> EXERCISE AIM:
Of the entries below, return exactly those lines that fall between the one containing "if imaginary) 24.63" and the one containing "if imaginary) 39.97", the two end lines included.

> RECORDS TO PROCESS:
DFT results

formula & symmetry & theory & density of states N(E) averaged over approximately E$_{F}$ ± 0.2 eV [states/eV per atom] \\
\hline
trigonal TaMoS$_{3}$Se & P3m1 & vdW-DF & 0.445 \\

First-principles data

Compound	Space group	Case	Theory	Result	measured
SbAsP2	P1	-	PBE+D3(BJ)	lowest q = 0 optical phonon frequency ν_opt (minus sign if imaginary) 88.14 cm^-1	-
Al1 O3 Sc1	R3c	+1.5% (0001) biaxial strain	DFT-PBEsol	lowest q = 0 optical phonon frequency ν_opt (minus sign if imaginary) 230.4 cm^-1; ⟨ε∞⟩ 4.285; directionally averaged long-wavelength refractive index 2.070; signed birefringence (nε − nω) -0.076	-
AlB2N2P	P3m1	-	DFT-PBE	lowest q = 0 optical phonon frequency ν_opt (minus sign if imaginary) 203.5 cm^-1	-
Co3 Ni3 Pt2	P-4m2	-	SevenNet-l3i5 (machine-learned potential)	lowest q = 0 optical phonon frequency ν_opt (minus sign if imaginary) 91.62 cm^-1	-
BaPbOS	R3m	-	DFT-PBE	lowest q = 0 optical phonon frequency ν_opt (minus sign if imaginary) 33.11 cm^-1; ⟨ε∞⟩ 6.972; directionally averaged long-wavelength refractive index 2.640	-
tetragonal ZrOS	P4/nmm	-3% axial strain in the [110] direction	DFT (LDA)	lowest q = 0 optical phonon frequency ν_opt (minus sign if imaginary) 175.6 cm^-1	-
O3 Si1 Zn1	R32	-	DFT-PBEsol	lowest q = 0 optical phonon frequency ν_opt (minus sign if imaginary) 87.36 cm^-1	-
BC8 C	-	-	DFT (LDA)	lowest q = 0 optical phonon frequency ν_opt (minus sign if imaginary) 775.6 cm^-1	-
Co3 Mn1	C2/m	-	MEAM (force field)	lowest q = 0 optical phonon frequency ν_opt (minus sign if imaginary) 132.4 cm^-1	-
CsBa2PCl2	P-6m2	-	SevenNet-l3i5 (machine-learned potential)	lowest q = 0 optical phonon frequency ν_opt (minus sign if imaginary) 28.89 cm^-1	-
δ-WN	P-6m2	-1.5% biaxial strain in the (11-20) plane, other dimensions held	DFT-PBE	lowest q = 0 optical phonon frequency ν_opt (minus sign if imaginary) 493.7 cm^-1	-
Ag1 In1 S2	R-3m	-	PBE+D3(BJ)	lowest q = 0 optical phonon frequency ν_opt (minus sign if imaginary) 71.93 cm^-1	-
Pt1 W1	P4/mmm	-1.5% axial strain in the [110] direction	optB88-vdW	lowest q = 0 optical phonon frequency ν_opt (minus sign if imaginary) 97.14 cm^-1	-
Ge6 Si5 Ta1	Pmm2	-	PET-OMAD-S (machine-learned potential)	lowest q = 0 optical phonon frequency ν_opt (minus sign if imaginary) 24.63 cm^-1	-
PtMgSe2	C2/m	-	PET-MAD-S 1.6 (machine-learned potential)	lowest q = 0 optical phonon frequency ν_opt (minus sign if imaginary) 94.98 cm^-1	-
Cd2SeTe	R3m	-	DFT-PBEsol	lowest q = 0 optical phonon frequency ν_opt (minus sign if imaginary) 30.31 cm^-1	-
Al1 In1 O5 Zn2	P6₃/mmc	+2% (0001) biaxial strain	DFT-PBEsol	lowest q = 0 optical phonon frequency ν_opt (minus sign if imaginary) 39.97 cm^-1; ⟨ε∞⟩ 4.302; directionally averaged long-wavelength refractive index 2.074; signed birefringence (nε − nω) -0.048	-
rutile-type NiF₂	-	-	MACE-MPA-0 (machine-learned potential)	lowest q = 0 optical phonon frequency ν_opt (minus sign if imaginary) 26.13 cm^-1	-
Cd1 O4 Zn3	P3m1	-	DFT-r2SCAN	lowest q = 0 optical phonon frequency ν_opt (minus sign if imaginary) 43.62 cm^-1	-
rutile TiO₂	P4₂/mnm	-3% (110) biaxial strain	DFT (LDA)	lowest q = 0 optical phonon frequency ν_opt (minus sign if imaginary) -72.48 cm^-1; ⟨ε∞⟩ 7.927; directionally averaged long-wavelength refractive index 2.816	unstrained TiO2 (rutile, P42/mnm): electronic permittivity 7.33 (low temperature), refractive index 2.76 (average)
Ge3 Si1	P-4m2	-3% biaxial strain parallel to (100), zero out-of-plane strain	DFT-r2SCAN	lowest q = 0 optical phonon frequency ν_opt (minus sign if imaginary) 85.52 cm^-1	-
Pb1 Sn1	P6₃/mmc	-	WC	lowest q = 0 optical phonon frequency ν_opt (minus sign if imaginary) 55.86 cm^-1	-
Mo1 V2	Fd-3m	-	DFT-PBE	lowest q = 0 optical phonon frequency ν_opt (minus sign if imaginary) 179.0 cm^-1	-
As2 Hg1 Pt1	R3m	-	PET-MAD-S 1.6 (machine-learned potential)	lowest q = 0 optical phonon frequency ν_opt (minus sign if imaginary) 25.67 cm^-1	-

Simulation summary

Calculations on Be2 F5 Rb1 (C2) with DFT (LDA) yield a me* of 0.62 m0. With DFT-PBEsol, we obtain for Hf1 Ru2 Zr1 (Fm3̄m) a formation energy per atom of -0.70 eV/atom. Calculations on Hf1 Se5 Te1 Ti1 Zr1 (P1) (on the lattice of HfZrTiTeS5) with r²SCAN+D3(BJ) (remark: without LO-TO splitting) yield a top zone-centre optical mode of 274 cm-1. With DFT-HSE06, we obtain for Al1 Ba1 Sr2 (P4mm) a cell volume per atom of 45.8 Å3/atom.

DFT results

Calculations on V4W (R-3m, #166) with WC yield a density of states within about 0.2 eV of the Fermi level of 1.441 states/eV per atom.
With r²SCAN, we obtain for ScCu2Sn3 (P6/mmm, #191) a density of states within about 0.2 eV of the Fermi level of 0.619 states/eV per atom.
With HSE06, we obtain for BaSrAg4Ge2Si2 (Amm2, #38) a density of states within about 0.2 eV of the Fermi level of 0.278 states/eV per atom.
With r²SCAN, we obtain for La2RhCuC (P4/mmm, #123) (at the lattice parameters of La2RhAuC) a density of states within about 0.2 eV of the Fermi level of 0.413 states/eV per atom, a Drude plasma energy (mean over directions) of 3.847 eV, a Drude plasma energy (in the basal plane) of 3.641 eV, a Drude plasma energy (along c) of 4.229 eV, a resistivity times mean free path, ρλ (mean over directions) of 19.49 10⁻¹⁶ Ω m² and a resistivity times mean free path, ρλ (in the basal plane) of 21.08 10⁻¹⁶ Ω m².
Calculations on Cu2AuZn3 (P4/mmm, #123) with rSCAN yield a density of states within about 0.2 eV of the Fermi level of 0.241 states/eV per atom.
With WC, we obtain for B2 VRu (Pm-3m, #221) a density of states within about 0.2 eV of the Fermi level of 1.589 states/eV per atom and a mean Fermi velocity of 3.069 10⁵ m/s.
With GGA-PBEsol, we obtain for Sr2Cu2Ag (Immm, #71) a density of states within about 0.2 eV of the Fermi level of 0.552 states/eV per atom, a shear modulus (Hill average) of 15.77 GPa, a Young's modulus (Hill average) of 42.42 GPa, a Drude plasma energy (mean over directions) of 3.854 eV, a resistivity times mean free path, ρλ (mean over directions) of 17.96 10⁻¹⁶ Ω m² and a Poisson's ratio (Hill average) of 0.345.
With LDA, we obtain for Hf4ZnC2S (P-6m2) (on the lattice of Hf4ZnN2S) a density of states within about 0.2 eV of the Fermi level of 0.523 states/eV per atom.
With OFR2, we obtain for fluorite-type CoSi2 (Fm-3m) a density of states within about 0.2 eV of the Fermi level of 0.341 states/eV per atom and a mean Fermi velocity of 7.508 10⁵ m/s.
Calculations on AgCuAl2 (I4/mmm) (on the lattice of AgCuZn2) with GGA-PBEsol yield a density of states within about 0.2 eV of the Fermi level of 0.368 states/eV per atom, a mean Fermi velocity of 8.437 10⁵ m/s, a Drude plasma energy (mean over directions) of 7.952 eV, a Drude plasma energy (in the basal plane) of 7.794 eV, a Drude plasma energy (along c) of 8.258 eV and a resistivity times mean free path, ρλ (mean over directions) of 8.057 10⁻¹⁶ Ω m².
With HISS, we obtain for Ti5Ta (P-62m, #189) (remark: doubtful: differences from other cells or methods may come from unequal k-meshes, smearings or other settings) a density of states within about 0.2 eV of the Fermi level of 0.884 states/eV per atom.
Calculations on ZnGa3 (P-6m2, #187) (at the lattice parameters of ZnAl3) with SCAN yield a density of states within about 0.2 eV of the Fermi level of 0.312 states/eV per atom and a mean Fermi velocity of 13.27 10⁵ m/s.
Calculations on Ti4CN (I-4m2, #119) with HSE06 yield a density of states within about 0.2 eV of the Fermi level of 0.353 states/eV per atom.
Calculations on Ti4CoPd (Cmmm, #65) with GGA-PBEsol yield a density of states within about 0.2 eV of the Fermi level of 0.772 states/eV per atom, a shear modulus (Hill average) of 65.53 GPa, a Young's modulus (Hill average) of 172.8 GPa, a Poisson's ratio (Hill average) of 0.319, a longitudinal speed of sound in a polycrystal of 6.053 km/s and a transverse speed of sound in a polycrystal of 3.122 km/s.
With r2SCAN+SOC, we obtain for YZrBi (I4/mmm, #139) a density of states within about 0.2 eV of the Fermi level of 0.972 states/eV per atom.
With HLE17, we obtain for Y2Ir2Cu (Immm, #71) (uniaxially strained by -4.5% along [010]) a density of states within about 0.2 eV of the Fermi level of 0.592 states/eV per atom.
DFT (r2SCAN) gives Ag2Zn7Ga2 (C2/m) a R(450 nm) of 75 %, a R(550 nm) of 75 %, a R(633 nm) of 75 % and a R(650 nm) of 75 %.
r²SCAN shifted to the HSE06 gap + spin-orbit coupling predicts that Na2HfTe3 (C2/m) has a refractive index at 589 nm for light polarized nearly perpendicular to the ab plane of 3.03, a refractive index at 589 nm for light polarized at 3° to a of 3.94 and a refractive index nb at 589 nm of 3.97.
DFT (r2SCAN) predicts that Al3Ge2MnSc3 (No. 189) has a DOS(EF) of 0.48 per eV per atom.
DFT (r2SCAN) predicts that CeGa8Pd3 (No. 166) has a mean atomic volume of 16.9 Å³/atom. As measured, it has a volume of 17.00 Å³/atom (293 K, diffraction).
DFT (r2SCAN) gives BHfRhRu2 (No. 123) an absolute value of the nuclear quadrupole coupling constant of ruthenium of 69.6 MHz, a highest-frequency Ru NQR line of 18.4 MHz, an EFG Vzz (Rh) of -2.79 ×10²¹ V/m², an asymmetry parameter of the electric field gradient at Rh of 0.00, an EFG Vzz (B) of 0.13 ×10²¹ V/m² and an asymmetry parameter of the electric field gradient at B of 0.00.
r²SCAN+U gives MgCdPu2O8 (Cmmm) an energy above the convex hull of 80 meV/atom and a mass density of 7.95 g/cm3.
hybrid DFT (HSE06) predicts that Br4RbTl3 (No. 65) has a computed energy band gap of 3.09 eV.
r²SCAN+U shifted to the HSE06 gap gives F4TlV (No. 11) a direct absorption edge (α = 1 μm⁻¹) of 3.56 eV, a computed optical absorption onset relative to Eg of 0.03 eV, a direct absorption edge (α = 10 μm⁻¹) of 6.33 eV, a linear absorption coefficient (direct transitions, 589 nm) of 0.00 per μm and an ideal solar cell efficiency η (thickness L = 0.5 μm, direct absorption) of 0.3 %.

Computed values

Task: estimate the r²SCAN result for tetragonal Pd6AgSn intermetallic (P4/mmm).
Answer: real part of the dielectric function at 633 nm -7.8 and imaginary part of the relative permittivity at 633 nm 19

Simulation summary

wurtzite GaN in P6_3mc, No. 186, -3% (0001) biaxial strain | DFT-PBEsol | unit cell dimension a: 3.087 angstrom | cell length c: 5.265 angstrom | D_calc: 6.398 g/cc | mean nearest-neighbour distance: 1.913 angstrom | smallest first-neighbour distance of gallium: 1.913 angstrom | maximum distance from Ga to its first-shell neighbors: 1.939 angstrom [lab value: unstrained GaN (P63mc): density = 6.095 g/cm³; unstrained GaN (wurtzite, P63mc): a = 3.189, c = 5.186 Å (298 K)]
tetragonal Ru2GeHf in P4/mmm, No. 123 | DFT-r2SCAN | intrinsic resistivity at 300 K: 31.2 uOhm cm
Cu3Au-type AuAg3 | DFT-PBEsol | direction-averaged ω_p: 8.630 eV | (ρλ)_avg over directions: 9.143 10⁻¹⁶ Ω m²
trigonal Al3PAs2 in P3m1, No. 156 | DFT-PBE | electron effective mass: 0.33 m_0
w-BN in P63mc, at 2.5 GPa | HSE06@PBE | calculated E_g: 6.55 eV [lab value: BN (hexagonal, P63/mmc) at ambient pressure: band gap = 5.9 eV (direct)]
hexagonal Al3Ir in P6_3/mmc, No. 194 | RPBE | DOS within ~0.2 eV of E_F: 0.239 states/eV per atom
CrB-type NiB, -2.4% (100) biaxial strain | DFT-PBEsol | maximum distance from B to its first-shell neighbors: 1.752 angstrom | out-of-plane strain ε_⊥ for the (100) orientation: 2.903 %
rhombohedral ordered Sc0.5In0.5N in R3m, No. 160 | DFT-PBEsol | zero-frequency electronic refractive index (directional average): 2.668
NaCl-type InTe | PW91 | DOS within ~0.2 eV of E_F: 0.499 states/eV per atom | mean Fermi velocity ⟨v_F⟩: 9.318 10⁵ m/s
hexagonal Os in P6_3/mmc, No. 194, P = 3 GPa | DFT-r2SCAN | atomic volume: 13.9 Å^3/atom [lab value: Os (P63/mmc) at ambient pressure: volume = 13.98 Å³/atom (diffraction)]
bcc Rb, -1.6% (001) biaxial strain | DFT-PBEsol (remark: doubtful: the k-mesh, or the interpolation on it, may be too coarse) | strain-induced change in total energy: -0.893 meV per atom | average in-plane stress (σ_xx + σ_yy)/2 (tensile > 0): 0.042 GPa
wurtzite BP | GW (G0W0 from PBEsol) | calculated E_g: 1.63 eV [lab value: BP (zinc blende, F-43m): band gap = 2.0 eV]
fluorite-type LaH2, P = 10 GPa | DFT-PBEsol | atomic volume: 12.9 Å^3/atom [lab value: LaH2 (Fm-3m) at ambient pressure: volume = 15.09 Å³/atom (diffraction)]
zinc-blende ZnSe in F-43m, No. 216, uniaxial strain ∥ [001]: +2% | PET-OMat-S (machine-learned potential) | κ_l,avg (300 K): 14.85 W/m·K | κ_L perpendicular to c at 300 K: 14.52 W/m·K | c-axis phonon thermal conductivity κ_ph at T = 300 K: 15.51 W/m·K | Tr(κ_L)/3 at 300 K with zero isotopic mass variance: 15.65 W/m·K [lab value: unstrained ZnSe (F-43m): thermal conductivity = 0.19 W/(cm K) (298 K), thermal conductivity = 18 W/(m K) (polycrystal, CVD)]
WMoCuAl5 in P4/mmm | EAM (force field) | G_H: 33.15 GPa | isotropic Young's modulus in the Voigt–Reuss–Hill (VRH) scheme: 89.29 GPa | second-order elastic constant C11: 128.0 GPa | second-order elastic constant C12: 97.79 GPa | second-order elastic constant C13: 79.30 GPa | second-order elastic constant C33: 113.5 GPa
trigonal Al2LaGe2 in P-3m1, No. 164, uniaxial strain ∥ [0001]: +2% | DFT-r2SCAN | atomic volume: 22.6 Å^3/atom [lab value: unstrained Al2LaGe2 (P-3m1): volume = 22.43 Å³/atom (diffraction)]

> TASK SOLUTION:
Ge6 Si5 Ta1	Pmm2	-	PET-OMAD-S (machine-learned potential)	lowest q = 0 optical phonon frequency ν_opt (minus sign if imaginary) 24.63 cm^-1	-
PtMgSe2	C2/m	-	PET-MAD-S 1.6 (machine-learned potential)	lowest q = 0 optical phonon frequency ν_opt (minus sign if imaginary) 94.98 cm^-1	-
Cd2SeTe	R3m	-	DFT-PBEsol	lowest q = 0 optical phonon frequency ν_opt (minus sign if imaginary) 30.31 cm^-1	-
Al1 In1 O5 Zn2	P6₃/mmc	+2% (0001) biaxial strain	DFT-PBEsol	lowest q = 0 optical phonon frequency ν_opt (minus sign if imaginary) 39.97 cm^-1; ⟨ε∞⟩ 4.302; directionally averaged long-wavelength refractive index 2.074; signed birefringence (nε − nω) -0.048	-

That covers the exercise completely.